Family: Wife, Janet, and two grown daughters Meredith and Jennifer.

Previous experience: Lifelong member of the Western Folklife Center, member Elko Cowboy Poetry Gathering, past president of the Douglas County Historical Society, former Douglas County Commissioner, Chautauqua performer as Gov. John Sparks and H.F. Dangberg Jr. Ran a dental practice in Gardnerville for 31 years, closed his office to take current position.

Some advice

With their new boss on the job for about a month, Michael Fischer’s department heads give him their biggest request and some helpful advice.

“I would ask him to help the division of museums and history work with the Legislature to establish a division-wide fund for collections enhancement. Nevada’s history and heritage is being scattered across the country. We are losing collections because we don’t have a fund to respond quickly and purchase them.

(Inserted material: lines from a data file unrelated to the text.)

Relaxed structures: P-3m1 TiTe2(0001) on P-3m1 MgAl2C2(0001)

7 cells of TiTe2(0001) on 9 of MgAl2C2(0001), with [1-540] along [11-20]; the film is strained by +0.9% and +0.9% in the plane and −0.7% along its normal. The learned potential PET-MAD placed the film on the substrate, for up to three pairs of terminations. DFT then relaxed up to 6 Å on each side of the interface, with the rest of the substrate held and the rest of the film rigid, and the same atoms of each slab alone.

The interface (72 Al, 72 C, 36 Mg, 28 Te and 14 Ti atoms), relaxed in r2SCAN+rVV10:
222
Lattice="10.0986 0 0 -5.0493 8.7457 0 0 0 48" pbc="T T F"
Al 1.682 0.975 6.963
Al 5.049 0.975 6.963
Al 8.415 0.975 6.963
Al -0.001 3.891 6.963
Al 3.365 3.891 6.963
Al 6.732 3.891 6.963
Al -1.684 6.806 6.963
Al 1.682 6.806 6.963
Al 5.049 6.806 6.963
C 0 1.946 7.394
C 3.366 1.946 7.394
C 6.732 1.946 7.394
C -1.683 4.861 7.394
C 1.683 4.861 7.394
C 5.049 4.861 7.394
C -3.367 7.776 7.394
C 0 7.776 7.394
C 3.366 7.776 7.394
Mg 0.001 0.004 8.98
Mg 3.367 0.004 8.98
Mg 6.733 0.004 8.98
Mg -1.682 2.919 8.98
Mg 1.684 2.919 8.98
Mg 5.05 2.919 8.98
Mg -3.365 5.834 8.98
Mg 0.001 5.834 8.98
Mg 3.367 5.834 8.98
C 1.684 0.973 10.536
C 5.05 0.973 10.536
C 8.416 0.973 10.536
C 0.001 3.888 10.536
C 3.367 3.888 10.536
C 6.733 3.888 10.536
C -1.682 6.803 10.536
C 1.684 6.803 10.536
C 5.05 6.803 10.536
Al -0.001 1.945 10.997
Al 3.366 1.945 10.997
Al 6.732 1.945 10.997
Al -1.684 4.86 10.997
Al 1.682 4.86 10.997
Al 5.049 4.86 10.997
Al -3.367 7.775 10.997
Al -0.001 7.775 10.997
Al 3.366 7.775 10.997
Al 1.683 0.972 12.729
Al 5.049 0.972 12.729
Al 8.415 0.972 12.729
Al 0 3.887 12.729
Al 3.366 3.887 12.729
Al 6.732 3.887 12.729
Al -1.683 6.802 12.729
Al 1.683 6.802 12.729
Al 5.049 6.802 12.729
C 0 1.944 13.193
C 3.366 1.944 13.193
C 6.732 1.944 13.193
C -1.683 4.859 13.193
C 1.683 4.859 13.193
C 5.049 4.859 13.193
C -3.366 7.774 13.193
C 0 7.774 13.193
C 3.366 7.774 13.193
Mg 0 0 14.746
Mg 3.366 0 14.746
Mg 6.732 0 14.746
Mg -1.683 2.915 14.746
Mg 1.683 2.915 14.746
Mg 5.049 2.915 14.746
Mg -3.366 5.83 14.746
Mg 0 5.83 14.746
Mg 3.366 5.83 14.746
C 1.683 0.972 16.3
C 5.049 0.972 16.3
C 8.415 0.972 16.3
C 0 3.887 16.3
C 3.366 3.887 16.3
C 6.732 3.887 16.3
C -1.683 6.802 16.3
C 1.683 6.802 16.3
C 5.049 6.802 16.3
Al 0 1.944 16.765
Al 3.366 1.944 16.765
Al 6.732 1.944 16.765
Al -1.683 4.859 16.765
Al 1.683 4.859 16.765
Al 5.049 4.859 16.765
Al -3.366 7.774 16.765
Al 0 7.774 16.765
Al 3.366 7.774 16.765
Al 1.683 0.972 18.489
Al 5.049 0.972 18.489
Al 8.415 0.972 18.489
Al 0 3.887 18.489
Al 3.366 3.887 18.489
Al 6.732 3.887 18.489
Al -1.683 6.802 18.489
Al 1.683 6.802 18.489
Al 5.049 6.802 18.489
C 0 1.944 18.953
C 3.366 1.944 18.953
C 6.732 1.944 18.953
C -1.683 4.859 18.953
C 1.683 4.859 18.953
C 5.049 4.859 18.953
C -3.366 7.774 18.953
C 0 7.774 18.953
C 3.366 7.774 18.953
Mg 0 0 20.507
Mg 3.366 0 20.507
Mg 6.732 0 20.507
Mg -1.683 2.915 20.507
Mg 1.683 2.915 20.507
Mg 5.049 2.915 20.507
Mg -3.366 5.83 20.507
Mg 0 5.83 20.507
Mg 3.366 5.83 20.507
C 1.683 0.972 22.06
C 5.049 0.972 22.06
C 8.415 0.972 22.06
C 0 3.887 22.06
C 3.366 3.887 22.06
C 6.732 3.887 22.06
C -1.683 6.802 22.06
C 1.683 6.802 22.06
C 5.049 6.802 22.06
Al 0 1.944 22.525
Al 3.366 1.944 22.525
Al 6.732 1.944 22.525
Al -1.683 4.859 22.525
Al 1.683 4.859 22.525
Al 5.049 4.859 22.525
Al -3.366 7.774 22.525
Al 0 7.774 22.525
Al 3.366 7.774 22.525
Al 1.686 0.968 24.26
Al 5.051 0.972 24.265
Al 8.414 0.976 24.266
Al -0.003 3.885 24.272
Al 3.368 3.887 24.271
Al 6.729 3.886 24.266
Al -1.69 6.802 24.261
Al 1.681 6.806 24.272
Al 5.05 6.809 24.261
C 0.003 1.942 24.702
C 3.367 1.941 24.702
C 6.732 1.944 24.71
C -1.688 4.859 24.703
C 1.682 4.859 24.697
C 5.049 4.864 24.703
C -3.367 7.775 24.697
C -0.005 7.773 24.703
C 3.367 7.778 24.702
Mg 0.002 0.031 26.294
Mg 6.748 0.02 26.326
Mg 1.696 2.886 26.287
Mg 5.057 2.895 26.329
Mg 8.394 2.92 26.328
Mg -0.03 5.835 26.288
Mg 6.706 5.813 26.297
Mg 3.388 5.851 26.288
Mg -1.655 8.732 26.295
C 1.661 0.971 27.805
C 5.063 0.956 27.838
C 8.429 0.985 27.838
C 3.35 3.844 27.799
C -0.023 3.924 27.799
C 6.717 3.886 27.839
C -1.665 6.825 27.805
C 1.732 6.803 27.8
C 5.067 6.778 27.804
Al 1.691 4.853 28.241
Al 3.362 1.896 28.328
Al 0.008 1.971 28.328
Al 5.03 4.839 28.333
Al -1.707 4.888 28.327
Al -3.358 7.771 28.268
Al 0.037 7.756 28.327
Al 3.419 7.781 28.323
Al 6.742 1.94 28.387
Te 3.155 0.733 31.237
Te 6.768 1.942 31.245
Te 0.274 3.12 31.221
Te 3.948 4.48 31.22
Te -2.576 5.681 31.237
Te 0.938 6.979 31.219
Te 4.58 8.17 31.237
Ti 0.987 1.097 32.946
Ti 4.607 2.384 32.93
Ti -1.862 3.602 32.929
Ti 1.725 4.864 32.862
Ti 5.355 6.112 32.944
Ti -1.169 7.382 32.942
Ti 2.428 8.594 32.928
Te 5.33 0.305 34.599
Te 8.927 1.52 34.602
Te 2.441 2.804 34.566
Te 6.078 4.03 34.598
Te -0.412 5.282 34.564
Te 3.161 6.511 34.567
Te -3.318 7.782 34.612
Te 3.18 0.696 37.81
Te 6.787 1.946 37.81
Te 0.295 3.195 37.81
Te 3.902 4.445 37.81
Te -2.59 5.694 37.81
Te 1.016 6.943 37.81
Te 4.623 8.193 37.81
Ti 1.016 1.101 39.502
Ti 4.623 2.351 39.502
Ti -1.869 3.6 39.502
Ti 1.738 4.85 39.502
Ti 5.344 6.099 39.502
Ti -1.148 7.348 39.502
Ti 2.459 8.598 39.502
Te 5.345 0.28 41.199
Te 8.952 1.529 41.199
Te 2.46 2.779 41.199
Te 6.067 4.028 41.199
Te -0.425 5.277 41.199
Te 3.181 6.527 41.199
Te -3.311 7.776 41.199

The strained slab of P-3m1 TiTe2(0001) alone (28 Te and 14 Ti atoms), relaxed in r2SCAN+rVV10:
42
Lattice="10.0986 0 0 -5.0493 8.7457 0 0 0 23.04" pbc="T T F"
Te 3.167 0.691 6.536
Te 6.773 1.942 6.537
Te 0.281 3.192 6.537
Te 3.887 4.44 6.537
Te -2.606 5.691 6.536
Te 1.003 6.94 6.538
Te 4.611 8.189 6.536
Ti 1.007 1.115 8.228
Ti 4.616 2.363 8.228
Ti -1.878 3.616 8.228
Ti 1.73 4.862 8.23
Ti 5.337 6.112 8.228
Ti -1.154 7.364 8.228
Ti 2.453 8.61 8.228
Te 5.337 0.281 9.9
Te 8.945 1.534 9.9
Te 2.452 2.782 9.9
Te 6.056 4.031 9.9
Te -0.434 5.281 9.901
Te 3.172 6.53 9.901
Te -3.32 7.779 9.899
Te 3.174 0.702 13.084
Te 6.781 1.951 13.084
Te 0.289 3.201 13.084
Te 3.895 4.45 13.084
Te -2.596 5.699 13.084
Te 1.01 6.949 13.084
Te 4.617 8.198 13.084
Ti 1.01 1.107 14.776
Ti 4.617 2.356 14.776
Ti -1.876 3.606 14.776
Ti 1.731 4.855 14.776
Ti 5.338 6.104 14.776
Ti -1.154 7.354 14.776
Ti 2.453 8.603 14.776
Te 5.339 0.285 16.473
Te 8.946 1.535 16.473
Te 2.454 2.784 16.473
Te 6.06 4.033 16.473
Te -0.432 5.283 16.473
Te 3.175 6.532 16.473
Te -3.317 7.782 16.473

“My advice for him is to reach out to cultural institutions outside the department of cultural affairs. There is great potential in those working partnerships.”

Peter Barton

acting director of Division of Museums and History

“I would like to see a Nevada state digital library and archives. See everything we have in a digital format and a centralized location that is available to the public.

“He needs a lot of patience. Government moves slowly and especially here in Nevada because we are so fiscally conservative that sometimes it takes longer. I also advise him to be proactive and resilient. If you get knocked down, get back up and keep working for what you see as important.”

Guy Rocha

Nevada State Library and Archives interim division administrator

“I would ask him to understand the complex nature of our agency, but he’s already there. I would ask that he advocate for the diverse mandates of the entire department with sensitivity and enthusiasm, which I believe he already does.

“Everyone says what a nice fellow he is, but he has a profound understanding and sensitivity to what we do here.”

Ron James

Nevada state historic preservation officer

“I would ask him to visit as many of our grantees as possible, so he can see first hand the wealth of art being created, presented and promoted by Nevada artists, arts organizations, schools and public institutions.

“My advice to him is to avoid conversations about the difference between good and bad art.”